Domain-aware multi-modality fusion network for generalized zero-shot learning

Jia Wang, Xiao Wang, Han Zhang

Published: 01 Jan 2022, Last Modified: 15 May 2025Neurocomputing 2022EveryoneRevisionsBibTeXCC BY-SA 4.0

Abstract: Generalized zero-shot learning (GZSL) is a challenging problem which aims to recognize images from both seen and unseen classes. Existing research suffers from the bias problem, which means that the model tends to misclassify an unseen sample to seen classes. Moreover, recent methods mainly focus on using a single semantic representation for knowledge transfer (e.g., attributes). Although some try to utilize multiple information, they only use simple concatenation or transformations and the performance is limited.

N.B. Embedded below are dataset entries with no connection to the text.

Estimates, from a fitted model

Table. ML-estimated average volume per atom [Å³].
Rb5Cd2Br9: 36.9
NiCF3I3 (C2/m): 24.9
Na3CoVCO7: 12.07
hexagonal Ca2.52Ni11.48Ru7 (P-6, No. 174): 13.86
Mg0.75Ni0.25MoH2O5: 11.42
orthorhombic MnC4O6 (Pnnm, No. 58): 13.37
Gd2Cu2O5: 13.10
CsSe: 43.9
Ca2ClFO: 16.69
triclinic BaFeH3N4O10 (P-1, No. 2): 11.86
S3O10: 14.17
GeSb2S2: 25.7
Ag3As0.12Sb0.88S3: 21.9
LuCu2Pb: 18.14
NaNiAlAs2O11: 13.95
Fe4SbPO11: 11.70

Estimates, from a fitted model

# ML-estimated Poisson ratio
RbSnBr5 = 0.28
Rh4Sb4.76Mn7.24 = 0.34
B2Co3Zn = 0.27
Ag0.96Sn0.04 = 0.37
Mg0.95Mn0.05H2O2 = 0.18
V3Pt5 = 0.28
NH2ClO5 = 0.30
Zr2V3C3O2 = 0.27
ErZrNb = 0.33
DyNbV = 0.35
ZrNb4N4C = 0.26
FeTiV = 0.33
H7ClSc6N4 = 0.24
Gd3SbS2O = 0.29
SmNaBPO6 = 0.28
Mg0.99Mn0.01O2H2 (space group No. 164) = 0.17
NiCrIr = 0.27
In4Hg3NO11 = 0.37
La4FeSb2Te10 (space group No. 57) = 0.28
CuSi2 = 0.28
BiH3 = 0.28
Al2Mg3Ge3O12 = 0.28
TaTiWN = 0.28
CO1.88S0.12 (space group Pa-3) = 0.31
Nb3Si2 = 0.24
TeSi2 = 0.25
Na3CdBrCl4 = 0.30
Zn4GeS6 = 0.27
Ga0.3333Co0.29Pd0.5752Au0.1015 = 0.35
AgCsSe2 (space group I-42d) = 0.31
AlTi2 = 0.27
Zn2Si5N8 = 0.24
* ScIrH3 (No. 14): ML-r²SCAN electron band mass 0.80 m₀
* Y2Co2AgPd (No. 44): ML-r²SCAN ħω_p 2.60 eV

ML estimates for real and hypothetical materials (not first-principles results):

1. Mg (0001)/1L GaTe junction: ML-r²SCAN+rVV10 unrelaxed W_sep 0.23 J/m2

{"compound": "TaHfYO6", "space_group": "Pna2_1", "method": "ML-HSE06", "estimated band gap [eV]": 5.84}
{"compound": "ZnAs2(100) (P2_1/c) covered by ZnCN2(110) (I-42d)", "method": "ML-r²SCAN+rVV10", "remark": "this method failed a lab check", "work of separation [J/m²]": 0.49}
{"compound": "β-Al0.75In0.5Ga0.75O3/β-Al0.5Ga1.5O3 heterojunction, pseudomorphic on β-AlGaO3(−201)", "method": "an ML model of a dielectric-dependent hybrid + spin-orbit coupling", "remark": "this method failed a lab check", "hole barrier from the first layer into the second [eV]": 0.40}
{"compound": "amorphous Si57Zr27Al16 oxide", "method": "ML-r2SCAN", "remark": "a learned potential made the glass", "static dielectric constant": 7.37}
{"compound": "CaZn3", "space_group": "Pmmn", "system": "(011) surface", "method": "ML-PBEsol", "work function [eV]": 3.27}
{"compound": "CdSnMo2O6", "space_group": "R3", "method": "ML-r²SCAN+U", "hole mass [m_e]": 5.2}
{"compound": "P4/nmm LaOBr(001) on I-42d AgGaS2(101), fit 2", "method": "ML-r²SCAN+rVV10 with HSE06 band edges", "valence offset (film less substrate) [eV]": -1.74}
{"compound": "C24H34O2S2", "space_group": "P-1", "system": "(01-1) face, from the bulk band edges", "method": "ML-r2SCAN", "ionization potential [eV]": 4.81}
{"compound": "AlIn7P8", "space_group": "F-43m", "system": "interstitial aluminum (Al_i) diffusion, ion charge: 3, path: the easiest", "method": "ML-r²SCAN on a learned potential's paths", "migration barrier [eV]": 1.57}
{"compound": "MnGe2Te2Rh", "space_group": "R-3m", "method": "ML-r2SCAN", "resistivity at 300 K [μΩ cm]": 80}
{"compound": "Cu2AgGeF8", "space_group": "P-1", "method": "ML-r2SCAN", "remark": "without LO-TO splitting", "top optical phonon [cm⁻¹]": 599}
{"compound": "BiK3Cl6", "space_group": "Cc", "method": "ML-r²SCAN+rVV10", "estimated band gap [eV]": 4.39}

Predictions of a model fitted to DFT (not simulated directly).

| Compound | Space group | Method | Result |
|---|---|---|---|
| KTlCl$_4$ | I4$_1$/a | ML-DFT-HSE06 | predicted smallest direct band-gap energy E$_g$,dir 3.64 eV |
| Zr$_2$NbAl$_5$ | Pbam | ML-DFT-r2SCAN | bulk modulus 118 GPa |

Estimates, from a fitted model

For each compound: ML-estimated enthalpy of formation [eV/atom]; ML-estimated average volume per atom [Å³ per atom]; ML-estimated thermal conductivity k [W/(m K)]
Cs3Ga2Bi3Se6S3 | -0.9, 32.1, 0.406
Mg13Ru4 | -0.08, 18.58, 20.8
Rb(CuSe)2 | -0.62, 22.8, 4.31
NiPt4 | -0.03, 14.29, 57
Sr3Cd22 | -0.18, 23.4, 27.3
K2SnF4 | -2.7, 18.59, 1.10
Pd4As2Si7 | -0.33, 16.50, 10.8
Gd0.6Y0.4In1.92 | -0.59, 25.3, 15.3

Values estimated by a neural network (not first-principles results):

Calculations on tetragonal NaIO<sub>4</sub> (sodium periodate) (space group I4<sub>1</sub>/a, No. 88) with ML-r2SCAN shifted to the HSE06 gap yield an estimated absorption onset relative to the band gap of 0.352 eV.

To solve GZSL problem, we propose a two-step method aimed at overcoming these two challenges progressively. Firstly, a local neighborhood based gating model is designed to leverage both the distribution of original data space and a learned latent space for domain detection. The model is used to separate seen and unseen samples, and then decompose GZSL into a conventional zero-shot learning (ZSL) problem and a supervised classification problem. Then, we design a graph convolutional network (GCN) based model for fusing multiple semantic modalities to promote the solution of the decomposed ZSL problem. By using one primary modality as input and another for construction of node relationships, our model is able to fuse multiple information effectively and helps to learn more discriminative visual classifiers. We test our method, local neighborhood based domain aware and GCN based multi-modality fusion network (LND-GMF) on five benchmark datasets. The results show that our method out-performs state-of-the-art methods with a large margin.